April 2, 2020 the principal finally sent the teacher her rating report and on April 3, she was offered a contract for the 2020/2021 school year. The deadline to accept was April 13, 2020. Sadly, the principal still had not taken the teacher off the Improvement Plan, which is in breach of district code and law. However, by now, this poor teacher had been jerked around so much and was so defeated by the 5 month process of constant beratement, she was seriously worried her teaching career would be forever marked and she wouldn’t be able to find a job anywhere else.

By April 21, 2020, the teacher was officially removed from the Improvement Plan process and her record was cleared.


As life goes, we at TPAU got busy with news, events, and members and we hadn’t heard from the teacher in a while. In August, 2020 we reached out to see how she was doing. Did she accept her contract renewal? Did she leave the teaching profession? Did she move schools or districts? Would she allow us to tell her story?

Here is what she said, word for word,

“Hi! I ended up leaving and going with a neighboring district. Which is so good because the elementary school  is drowwwwnnnnninnngg right now. This neighboring district is actually organized, on top of stuff, and appreciative of efforts. So far. J  Absolutely! I would love for someone else to not have to go through what I did! I’d love to read it!

As a teacher I want to fix this broken system that kills great teachers and if my story helps to do that, I’m 100% down! I still find myself thinking of my old principal’s restrictions/methods and even yesterday when I had my first meet the teacher night, virtually, I had so much fear and trepidation.
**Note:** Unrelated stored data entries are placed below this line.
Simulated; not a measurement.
{"reaction": "MoCpEt(CO)3 → MoEt(CO)3 + Cp", "what": "Loss of Cp from tricarbonyl(cyclopentadienyl)(ethyl)molybdenum as a radical, in the gas", "ligands": {"Cp": "cyclopentadienyl", "Et": "ethyl", "CO": "carbonyl"}, "about": "Each species is calculated as one uncharged molecule in vacuum, in its lowest form found, whatever its form in a real solid, liquid or vapour. Molecules are chosen to fill series, and some have never been made.", "series": ["Loss of Cp from MoCp(CO)3Z as a radical, in the gas"], "method": {"program": "The DFT code, in Gaussian basis sets, with all electrons and scalar relativity (X2C).", "structures": "Shapes, conformers and spins were searched with the learned potential OrbMol-v2. The lowest few of each spin were then relaxed in PBE0-D3(BJ), which also gave the harmonic vibrations. That used x2c-TZVPPall on C and H, and the energies' basis on other atoms.", "energies": "Single points on those structures, each with a search for lower electronic states, in x2c-TZVPPall (quadruple zeta from K on) with added diffuse functions, and with no counterpoise correction. Open shells are unrestricted, and so is a singlet where that lowers it. Each species has the spin that is lowest in ωB97M-V, which is the main method. ωB97M(2) is a double hybrid. Its second-order term can fail badly for a partly filled d shell, above all in the first row.", "CCSD(T)": "On restricted Hartree–Fock orbitals, in x2c-TZVPPall, plus MP2's change on going to x2c-QZVPPall with added diffuse functions. Hf to Hg instead have cc-pwCVTZ-PP and cc-pwCVQZ-PP, with core potentials. The valence is correlated, with any shells just under it, and the rest is frozen. It isn't extrapolated to a complete basis.", "thermal_terms": "An ideal gas at 1 bar, of rigid rotors with PBE0-D3(BJ)'s unscaled harmonic vibrations. The entropy of modes under about 100 cm⁻¹ is damped by Grimme's formula. Only one conformer counts, so entropies and free energies of floppy molecules are rough. All the methods share these terms, and the spin–orbit shift.", "charges_and_bond_orders": "Intrinsic charges and spin populations come from the DFT code's own form of intrinsic atomic orbitals, and bond orders are Wiberg–Mayer indices in similar orbitals.", "spin_orbit_coupling": "Its shift is that of self-consistent two-component PBE0, in a triple-zeta basis with spin–orbit core potentials on heavy atoms. A light degenerate radical has its first-order lowering instead, and a free F, Cl or Br atom has its hydride's shift plus that lowering (an atom's from the DFT code's built-in PBE atom)."}, "check_against_measurements": "This reaction counts as unchecked, as the check had too few cases like it. On 30 measured transition metals' bond enthalpies (nearly all to F, Cl or methyl, and none of them to Zr or Hf), ωB97M-V is off by a mean of 18 kJ/mol (4.8%), and passes the marks that were set beforehand.", "check_of_the_search": "Of 139 random reactions that were searched again, with 2.5 times the effort and other random starts, 0 of 263 species and 2 of 32 saddles came out over 4 kJ/mol lower. The largest fall in a barrier was 41 kJ/mol (13%). The reaction enthalpies moved by a mean of 0.1 kJ/mol (0.04%). That leaves out 1 whose repeat hadn't ended.", "products_less_reactants": {"enthalpy_at_298_K_kJ_per_mol": {"ωB97M-V": 389.6, "PBE0-D3(BJ)": 366.9, "r²SCAN-D4": 348.9, "ωB97M(2)": 421.2, "CCSD(T)": 406.4}, "agreement": "The 5 values agree on its sign. They span 72 kJ/mol, or 19% of ωB97M-V's.", "its_parts_kJ_per_mol": {"ωB97M-V electronic energy": 411.8, "spin–orbit shift": -0.2, "PBE0-D3(BJ) zero-point energy": -26.9, "heating to 298 K": 4.9}, "PBE0-D3(BJ)_entropy_at_298_K_J_per_mol_K": 220, "ωB97M-V_Gibbs_energy_at_1_bar_kJ_per_mol": {"298 K": 324, "500 K": 279, "700 K": 235}, "D3(BJ)_dispersion's_part_of_PBE0's_value_kJ_per_mol": 23.5}, "the_broken_bond_in_PBE0-D3(BJ)": {"ligand": "Cp", "binds": "by 5 of its 5 possible donor atoms", "distances_Å": {"Mo–C": [2.323, 2.323, 2.357, 2.357, 2.377]}, "sum_of_those_bonds'_orders": 1.19, "ligand's_intrinsic_charge_e": -0.24, "ligand's_Bader_charge_e": -0.33, "electronic_energy_to_part_the_unrelaxed_fragments_kJ_per_mol": 555, "their_relaxation_afterwards_kJ_per_mol": {"the rest": -148, "the ligand": -17}}, "ceilings_on_the_rate": {"method": "A rough ceiling, as no path was searched: the equilibrium constant, times the rate at which the two products would rejoin if every collision of hard spheres 5 Å across did so, and at most kT/h. A barrier to rejoining, a change of spin or the need to line up makes the real rate lower, perhaps by powers of ten. It's the forward rate alone, in the high-pressure limit, so a small molecule at a reactor's pressure can be far slower, and a surface far faster. The rates aren't checked against measurements, and an error of 10 kJ/mol changes one 8-fold at 300 °C. The methods share their entropies, whose error can be tenfold too, and isn't in the spread.", "200 °C": {"log10_of_the_rate_per_s": {"ωB97M-V": -21.8, "PBE0-D3(BJ)": -19.3, "r²SCAN-D4": -17.3, "ωB97M(2)": -25.3, "CCSD(T)": -23.6}, "spread_across_methods_in_powers_of_ten": 8.0, "in_ωB97M-V": {"set_by": "the products' parting", "ΔH_kJ_per_mol": 390, "log10_of_the_prefactor_of_exp(−ΔH/RT)_per_s": 21.3}}, "300 °C": {"log10_of_the_rate_per_s": {"ωB97M-V": -14.3, "PBE0-D3(BJ)": -12.2, "r²SCAN-D4": -10.6, "ωB97M(2)": -17.2, "CCSD(T)": -15.8}, "spread_across_methods_in_powers_of_ten": 6.6, "in_ωB97M-V": {"set_by": "the products' parting", "ΔH_kJ_per_mol": 390, "log10_of_the_prefactor_of_exp(−ΔH/RT)_per_s": 21.2}}, "400 °C": {"log10_of_the_rate_per_s": {"ωB97M-V": -9.1, "PBE0-D3(BJ)": -7.3, "r²SCAN-D4": -5.9, "ωB97M(2)": -11.5, "CCSD(T)": -10.4}, "spread_across_methods_in_powers_of_ten": 5.6, "in_ωB97M-V": {"set_by": "the products' parting", "ΔH_kJ_per_mol": 389, "log10_of_the_prefactor_of_exp(−ΔH/RT)_per_s": 21.1}}}, "species": [{"species": "MoCpEt(CO)3", "name": "tricarbonyl(cyclopentadienyl)(ethyl)molybdenum", "formula": "C10H10MoO3", "spin": "singlet", "spins_tried": ["singlet", "triplet", "quintet"], "starts_relaxed": {"by the learned potential": 46, "by DFT, until clearly higher": 9}, "in_PBE0-D3(BJ)": {"bonds_to_the_centre": [{"ligand": "Cp", "count": 1, "binds": "by 5 of its 5 possible donor atoms", "distances_Å": {"Mo–C": [2.323, 2.323, 2.357, 2.357, 2.377]}, "sum_of_those_bonds'_orders": 1.19, "ligand's_intrinsic_charge_e": -0.24}, {"ligand": "Et", "count": 1, "distances_Å": {"Mo–C": 2.333}, "bond_order": 0.6, "relaxed_force_constant_N_per_m": 120, "ligand's_intrinsic_charge_e": -0.16}, {"ligand": "CO", "count": 3, "distances_Å": {"Mo–C": 1.968}, "bond_order": 0.99, "relaxed_force_constant_N_per_m": 283, "ligand's_intrinsic_charge_e": -0.06}], "angles_degrees": {"C–Mo–C": [72, 79, 106, 131], "C–Mo–Cp": [111, 119, 126]}, "centre's_charge_e": {"intrinsic": 0.58, "Bader": 1.38}, "dipole_moment_D": 3.92, "highest_filled_level_eV": -6.39, "orbital_gap_eV": 5.13, "zero_point_energy_kJ_per_mol": 462.6, "entropy_at_298_K_J_per_mol_K": 500, "strongest_harmonic_infrared_bands_[cm⁻¹,km/mol]": [[517, 72], [595, 75], [828, 74], [2040, 2048], [2115, 693]], "atoms_Å": "Mo 0.000 0.000 0.000; C -0.529 -1.710 1.564; C -1.496 -0.686 1.688; C -2.196 -0.601 0.458; C -1.653 -1.576 -0.424; C -0.619 -2.259 0.264; H 0.176 -2.006 2.325; H -1.678 -0.088 2.567; H -3.015 0.066 0.241; H -1.987 -1.779 -1.429; H -0.018 -3.064 -0.128; C 3.141 0.905 0.933; C 1.979 -0.016 1.236; H 2.870 1.958 1.022; H 3.961 0.724 1.637; H 3.541 0.753 -0.070; H 2.297 -1.057 1.163; H 1.625 0.148 2.255; C 1.478 -0.340 -1.253; O 2.323 -0.592 -1.984; C 0.274 1.817 0.703; O 0.395 2.864 1.151; C -0.537 1.098 -1.543; O -0.852 1.736 -2.441"}}, {"species": "MoEt(CO)3", "name": "tricarbonyl(ethyl)molybdenum", "formula": "C5H5MoO3", "spin": "doublet", "⟨S²⟩_in_ωB97M-V": 0.758, "spins_tried": ["doublet", "quartet", "sextet"], "starts_relaxed": {"by the learned potential": 58, "by DFT, until clearly higher": 7}, "in_PBE0-D3(BJ)": {"bonds_to_the_centre": [{"ligand": "Et", "count": 1, "distances_Å": {"Mo–C": 2.142}, "bond_order": 0.69, "relaxed_force_constant_N_per_m": 170, "ligand's_intrinsic_charge_e": -0.2}, {"ligand": "CO", "count": 2, "distances_Å": {"Mo–C": 1.943}, "bond_order": 1.2, "relaxed_force_constant_N_per_m": 236, "ligand's_intrinsic_charge_e": -0.09}, {"ligand": "CO", "count": 1, "distances_Å": {"Mo–C": 1.978}, "bond_order": 1.11, "relaxed_force_constant_N_per_m": 259, "ligand's_intrinsic_charge_e": -0.09}], "angles_degrees": {"C–Mo–C": [91, 123, 127]}, "centre's_charge_e": {"intrinsic": 0.47, "Bader": 1.29}, "centre's_intrinsic_spin_population": 0.32, "dipole_moment_D": 4.05, "highest_filled_level_eV": -5.82, "orbital_gap_eV": 2.2, "zero_point_energy_kJ_per_mol": 230.4, "entropy_at_298_K_J_per_mol_K": 434, "strongest_harmonic_infrared_bands_[cm⁻¹,km/mol]": [[399, 34], [838, 29], [2006, 1450], [2014, 1242], [2097, 695]], "atoms_Å": "Mo 0.000 0.000 0.000; C -1.234 -0.782 1.976; C -1.787 0.317 1.137; H -0.983 -0.487 2.993; H -1.838 -1.688 1.982; H -0.214 -1.182 1.590; H -2.687 0.089 0.568; H -1.820 1.306 1.592; C 1.783 0.160 0.756; O 2.812 0.288 1.249; C 0.564 0.970 -1.629; O 0.928 1.508 -2.574; C 0.448 -1.706 -0.816; O 0.652 -2.731 -1.293"}}, {"species": "Cp", "name": "cyclopentadienyl radical", "formula": "C5H5", "smiles": "[CH]1C=CC=C1", "spin": "doublet", "⟨S²⟩_in_ωB97M-V": 0.767}], "run_times": ["search over shapes, conformers and spins, with the learned potential OrbMol-v2, 3 runs (10 to 24 atoms): 20 to 305 s each on 4 vCPUs (AMD EPYC).", "PBE0-D3(BJ) relaxations and vibrations, in the DFT code (24 atoms): 1,159 s on 16 vCPUs (AMD EPYC).", "single points in four functionals, with PBE0's charges and bond orders, in the DFT code (24 atoms): 148 s on 16 vCPUs (AMD EPYC).", "PBE0-D3(BJ) relaxations and vibrations, in the DFT code (14 atoms): 888 s on 8 vCPUs (AMD EPYC).", "single points in four functionals, with PBE0's charges and bond orders, in the DFT code (14 atoms): 152 s on 8 vCPUs (AMD EPYC).", "PBE0-D3(BJ) relaxations and vibrations, in the DFT code (10 atoms): 28 s on 4 vCPUs (AMD EPYC).", "single points in four functionals, with PBE0's charges and bond orders, in the DFT code (10 atoms): 54 s on 4 vCPUs (AMD EPYC).", "PBE0 single points without and with spin–orbit coupling, in the DFT code (24 atoms): 22 s on 8 vCPUs (AMD EPYC).", "CCSD(T) in a triple-zeta basis, and MP2 in a quadruple-zeta one, in the DFT code (24 atoms): 54 s on one H200.", "PBE0 single points without and with spin–orbit coupling, in the DFT code, 2 runs (10 to 14 atoms): 14 to 112 s each on 4 vCPUs (AMD EPYC).", "CCSD(T) in a triple-zeta basis, and MP2 in a quadruple-zeta one, in the DFT code (14 atoms): 229 s on 16 vCPUs (AMD EPYC).", "CCSD(T) in a triple-zeta basis, and MP2 in a quadruple-zeta one, in the DFT code (14 atoms): 1,012 s on 32 vCPUs (AMD EPYC).", "CCSD(T) in a triple-zeta basis, and MP2 in a quadruple-zeta one, in the DFT code (10 atoms): 66 s on 8 vCPUs (AMD EPYC).", "PBE0-D3(BJ) single points of the two unrelaxed fragments, in the DFT code (14 atoms): 14 s on 8 vCPUs (AMD EPYC)."]}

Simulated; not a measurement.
{"formula": "Pt2Si", "space_group": "P-62m", "property": "pair of antisites", "of": {"defect": "Pt and Si on each other's sites", "charge": 0}, "method": {"name": "r²SCAN supercell, relaxed in a fixed cell", "program": "dft", "known_error": "It wasn't checked against measurement; in seven tests a larger cell changed it by up to 0.34 eV, and may change it by more where the two atoms aren't neighbours or leave their sites."}, "notes": ["An element's sites are numbered in the order in which the structure lists them.", "The values leave out spin–orbit coupling.", "The remaining notes are on the crystal's structure and ground state.", "A real form can lie above another if it is made at high pressure or temperature. DFT can also misrank two forms, as r²SCAN puts rutile above anatase, and hcp Co above bcc."], "values": {"energy_to_exchange_two_nearby_atoms_eV": null}, "structure": {"cell": {"a": 6.473, "c": 3.612}, "sites": [["Pt", "3f", 0.3814, 0, 0], ["Pt", "3g", 0.7238, 0, 0.5], ["Si", "1a", 0, 0, 0], ["Si", "2d", "1/3", "2/3", 0.5]], "relaxed_in": "r²SCAN", "starting_structure": "a calculated one from the Materials Project"}, "ground_state": {"method": "r²SCAN", "program": "dft", "energy_above_hull_meV_per_atom": 122, "magnetic_order": "none"}, "notes_on_the_results": {"notes": ["Its energy isn't settled. Of the 8 atoms over 5.0 Å away, it moves 2 by more than the 0.5 Å that is allowed. The largest such move is Si's 1.08 Å, so the supercell may be too small for it, or the crystal unstable. The crystal itself has a lower form, into which the defect lets it relax. With both atoms back on their own sites, the supercell of 54 atoms relaxes to 15 meV per atom under the crystal, or 0.80 eV in all. There Si has moved furthest, by 0.90 Å, and to within 0.1 Å the space group is P-3. A pair that lies 0.51 eV above the cheapest fails a check. Of the 7 atoms over 5.2 Å away, it moves 2 by more than the 0.5 Å that is allowed. The largest such move is Si's 0.79 Å, so the supercell may be too small for it, or the crystal unstable. The crystal itself has a lower form, into which the defect lets it relax. With both atoms back on their own sites, the supercell of 54 atoms relaxes to 4 meV per atom under the crystal, or 0.21 eV in all. There Pt has moved furthest, by 1.28 Å, and to within 0.1 Å the space group is P1. In a metal, so small a gain may come from the sampling of k-points. In a supercell of 54 atoms that repeats every 9.7 Å, the calculation gave 1.32 eV for the exchange of Pt1–Si2 (4.83 Å). The swap is set against the supercell relaxed without it, which lies 0.80 eV under the undistorted crystal. A lone swap's energy in this crystal may be very different, so nothing here counts as a value. A learned potential (PET-OMat) gave DFT its first guess.", "The remaining notes are on the crystal's structure and ground state.", "The crystal lies 122 meV per atom above another structure of this formula, a measured one (COD 1539010) in space group I4/mmm."]}, "run_times": {"this_property": ["The learned potential PET-OMat, relaxations of a supercell with an antisite pair, 2 runs (54 atoms): 55 s (4 defect positions) and 58 s (1 defect position) on 16 vCPUs (AMD EPYC).", "r²SCAN relaxation in a fixed cell, 4 runs (54 atoms, 3×3×3 k-mesh): from 6 s (8 steps) to 11 s (20 steps) on one H100 GPU, summing to 31 s.", "r²SCAN relaxation in a fixed cell (54 atoms, 3×3×3 k-mesh, 9 steps): 3.8 min on 4 vCPUs (AMD EPYC 9R45).", "r²SCAN relaxation in a fixed cell (54 atoms, 3×3×3 k-mesh, 8 steps): 85 s on 16 vCPUs (AMD EPYC).", "r²SCAN single point, 6 runs: from 6 s (9 atoms, 162 k-points) to 7.7 min (54 atoms, 3×3×3 k-mesh, spin-polarised) on 4 vCPUs, summing to 27 min.", "r²SCAN single point, 5 runs (54 atoms): from 5 s (3×3×3 k-mesh, spin-polarised) to 9 s (175 k-points) on one H100 GPU, summing to 37 s.", "r²SCAN single point, 3 runs (54 atoms): from 97 s (3×3×3 k-mesh, spin-polarised) to 3.8 min (175 k-points) on 16 vCPUs (AMD EPYC), summing to 7.0 min.", "Together these used 4.8 vCPU-hours and 69 s of an H100.", "Its runs, timed or not, include those on the perfect crystal."]}}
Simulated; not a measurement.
{"formula": "Cu2SiTe3", "space_group": "Cc", "property": "lattice thermal conductivity", "of": {"temperature_K": 300}, "method": {"name": "the phonons' Boltzmann equation with three-phonon, four-phonon and isotope scattering, and wave-like tunnelling between branches, on forces from r²SCAN+rVV10", "program": "The DFT code, phono3py 4.13 and FourPhonon 1.3, with our own scripts for the force constants", "known_error": "In our test of r²SCAN near 300 K on 44 crystals that are bonded in three dimensions, it lay typically 13% above single crystals' measured values and 50% above polycrystals', and one in ten was off by a factor of 2."}, "notes": ["The crystal is taken as perfectly ordered, and any mixing of its elements on one kind of site, as in a solid solution, would usually lower the conductivity, and greatly if their masses differ widely.", "The conductivity is a mean over directions, for the perfect lattice as it is at 0 K, whether or not that survives to this temperature.", "The force constants were fitted to the forces in 142 randomly displaced supercells, with Born charges found by perturbation theory with r²SCAN.", "The strongest bonds set the cubic forces' share, which says little of a loosely held atom.", "The carriers' medians are weighted by the heat that each mode carries, and that of the free path needn't be the product of the other two. These medians follow whichever modes still carry the heat, so more scattering can raise them.", "Branches are counted from the lowest at each wavevector.", "The phonons' mesh has 810 wavevectors, and a listed mode's share of the heat is that of all its equivalent wavevectors together. The modes nearest Γ also stand for the longer waves that the mesh misses, so their shares, and those of the lowest frequencies, depend on the mesh.", "Tunnelling between branches is in the conductivity, and is left out of the shares of the heat and of the medians.", "This cell is nearly made up of copies of a smaller one, whose branches it folds together, so tunnelling's share isn't settled. In our test, on structures that a learned potential relaxed and with its forces, practically pure MgO, Si and AlN in cells of 16 to 64 atoms got 11 to 25% less conductivity than in their own cells, and up to 22% of it counted as tunnelling, against under 1%.", "An element's sites are numbered in the order in which the structure lists them.", "Wavevectors q are in the reciprocal axes of the conventional cell.", "The values leave out spin–orbit coupling.", "The remaining notes are on the crystal's structure and ground state.", "The ground state's two gaps alone don't show whether spin–orbit coupling has inverted the bands.", "r²SCAN+rVV10 puts Cu's and Ag's filled d levels too high, so such a compound's gap is typically 0.6 to 1.1 eV too narrow, and can close.", "With spin–orbit coupling a gap in r²SCAN+rVV10 is usually too narrow, unless the bands are inverted, so it needn't be nearer the real one than the gap without."], "caution": "The crystal's structure or ground state is in some doubt; see the notes after the results.", "values": {"conductivity_W_per_m_K": 7.0, "conductivity_by_axis_W_per_m_K": {"a": 7.2, "b": 6.8, "c": 7.0}, "isotopically_pure_conductivity_W_per_m_K": 7.1, "conductivity_in_100_nm_grains_W_per_m_K": 3.1, "conductivity_by_axis_within_one_100_nm_grain_W_per_m_K": {"a": 3.3, "b": 3.0, "c": 3.0}, "frequency_below_which_heat_is_carried_in_100_nm_grains_cm-1": {"50%": 46, "90%": 100}, "percent_of_heat_by_the_lowest_three_branches_in_100_nm_grains": 56, "lattice_thermal_diffusivity_mm2_per_s": 4.6, "isochoric_heat_capacity_MJ_per_m3_K": 1.53, "heat_carriers": {"median_free_path_nm": 150, "median_speed_km_per_s": 2.1, "median_lifetime_ps": 65, "percent_of_heat_capacity_that_carries_half_the_heat": 0.56}, "frequency_below_which_heat_is_carried_cm-1": {"50%": 31, "90%": 79}, "percent_of_heat_by_frequency_cm-1": {"0 to 20": 23, "20 to 30": 24, "30 to 40": 19, "40 to 50": 13, "50 to 60": 5, "60 to 70": 4, "70 to 80": 3, "80 to 90": 3, "90 to 100": 3, "over 100": 5}, "percent_of_heat_by_branch": {"1": 30, "2": 27, "3": 20, "4": 2, "5": 2, "6": 2, "7 to 36": 16}, "modes_that_carry_the_most_heat": [{"branch": 3, "at": "q = (0, 1/5, 0)", "equivalent_wavevectors": 2, "frequency_cm-1": 23, "speed_km_per_s": 4.2, "lifetime_ps": 180, "percent_of_heat": 2.8}, {"branch": 3, "at": "q = (0, 0, 1/9)", "equivalent_wavevectors": 2, "frequency_cm-1": 24, "speed_km_per_s": 4.2, "lifetime_ps": 160, "percent_of_heat": 2.5}, {"branch": 1, "at": "q = (1/9, 1/5, 0)", "equivalent_wavevectors": 4, "frequency_cm-1": 15, "speed_km_per_s": 2.4, "lifetime_ps": 260, "percent_of_heat": 2.3}, {"branch": 3, "at": "q = (0, 1/5, 1/9)", "equivalent_wavevectors": 4, "frequency_cm-1": 31, "speed_km_per_s": 3.9, "lifetime_ps": 98, "percent_of_heat": 2.3}, {"branch": 3, "at": "q = (1/9, 0, −1/9)", "equivalent_wavevectors": 2, "frequency_cm-1": 24, "speed_km_per_s": 3.8, "lifetime_ps": 180, "percent_of_heat": 2.2}, {"branch": 2, "at": "q = (0, 1/5, 0)", "equivalent_wavevectors": 2, "frequency_cm-1": 14, "speed_km_per_s": 2.5, "lifetime_ps": 360, "percent_of_heat": 2.1}, {"branch": 1, "at": "q = (0, 1/5, 1/9)", "equivalent_wavevectors": 4, "frequency_cm-1": 16, "speed_km_per_s": 2.5, "lifetime_ps": 210, "percent_of_heat": 2.0}, {"branch": 3, "at": "q = (1/9, 1/5, 0)", "equivalent_wavevectors": 4, "frequency_cm-1": 31, "speed_km_per_s": 4.0, "lifetime_ps": 79, "percent_of_heat": 1.9}], "heat_capacity_weighted_anharmonic_linewidth_percent_of_frequency": 1.2, "cubic_forces_at_classical_thermal_displacements_percent_of_harmonic": 22, "four_phonon_percent_of_heat_carrying_phonons_scattering": 13, "tunnelling_percent_of_conductivity": null}, "structure": {"cell": {"a": 7.191, "b": 12.532, "c": 7.208, "beta": 108.97}, "sites": [["Cu", "4a", 0, 0.0851, 0], ["Cu", "4a", 0.0127, 0.2534, 0.5045], ["Si", "4a", 0.0219, 0.415, 0.0201], ["Te", "4a", 0.3799, 0.084, 0.1345], ["Te", "4a", 0.3858, 0.2481, 0.6329], ["Te", "4a", 0.391, 0.4151, 0.1265]], "relaxed_in": "r²SCAN+rVV10", "starting_structure": "a calculated one from the Materials Project"}, "ground_state": {"method": "r²SCAN+rVV10", "program": "dft", "energy_above_hull_meV_per_atom": 21, "magnetic_order": "none"}, "notes_on_the_results": {"notes": ["The conductivity would be 16% higher without four-phonon scattering, and 1% lower in the relaxation-time approximation.", "Our own correction for the longest sound waves, which phono3py's mesh samples poorly, gives 15% of the conductivity.", "The grains' walls are taken to scatter every phonon. The conductivity in grains includes 0.12 W/(m K) of tunnelling, which was calculated again with the walls' scattering added to the modes' widths. The values by axis within one grain include tunnelling.", "By the fitted force constants, the lowest optical mode at Γ is 44 cm⁻¹, moving the atoms mostly along a, with 64% of its kinetic energy on Te (24% on Te2 and 23% on Te1) and 34% on Cu (18% on Cu2 and 16% on Cu1); and the lowest mode of the waves that double the cell, at q = (0, 0, 1/2), is 35 cm⁻¹, with 67% of its kinetic energy on Te (25% on Te1 and 23% on Te3) and 29% on Cu (15% on Cu2 and 14% on Cu1). Under 40 cm⁻¹ the fit can be off by tens of cm⁻¹, and can hide a weak instability. A mode can be low because its atoms are heavy, so these shares needn't show which atom is held most loosely.", "A separate calculation of its harmonic spectrum, by frozen waves, found no imaginary mode at its own wavevectors.", "The remaining notes are on the crystal's structure and ground state.", "Only estimates put some other structures of this formula higher, so one may still be lower. They rest on stored DFT results in the DFT code's r²SCAN, shifted by a fit to the scale of the DFT code's r²SCAN+rVV10. Only the shift depends on structures that a learned potential relaxed."]}, "run_times": {"this_property": ["Drawing of randomly displaced supercells: 1 s on 4 vCPUs (AMD EPYC).", "r²SCAN+rVV10 single point, 36 runs: from 18 s (36 atoms, 24 k-points) to 2.7 min (60 atoms, 24 k-points) on 16 vCPUs, summing to 32 min.", "r²SCAN+rVV10 single point, 89 runs: from 46 s (36 atoms, 24 k-points) to 11 min (60 atoms, 18 k-points) on 4 vCPUs, summing to 3.4 h.", "r²SCAN+rVV10 single point, 21 runs: from 3 s (36 atoms, 24 k-points) to 5 s (60 atoms, 32 k-points) on one H100 GPU, summing to 83 s.", "r²SCAN DFPT permittivity and Born charges with their ground state (12 atoms, 135 k-points, further k-points of its own for the field's response): 14 min on 4 vCPUs (Intel Xeon 6975P-C).", "phono3py and FourPhonon, phonon Boltzmann transport with three-phonon scattering and randomly sampled four-phonon processes, after a fit of force constants to given forces (12 atoms, 810 three-phonon q-points): 9.0 min on 16 vCPUs (Intel Xeon).", "Together these used 25 vCPU-hours and 83 s of an H100."]}}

I still carry those expectations/comments. I have to actively shed those mentally, every time they surface (which is often).

When I left my old classroom for the last time I had to just say, ‘I am leaving the PIA (Perf Improv Agreement) teacher here and not taking her with me’. I so hope no one ever has to go through that. Thank you so much for putting in the effort to change this garbage!”


Do we have a teacher shortage or do we have an administration problem? You decide.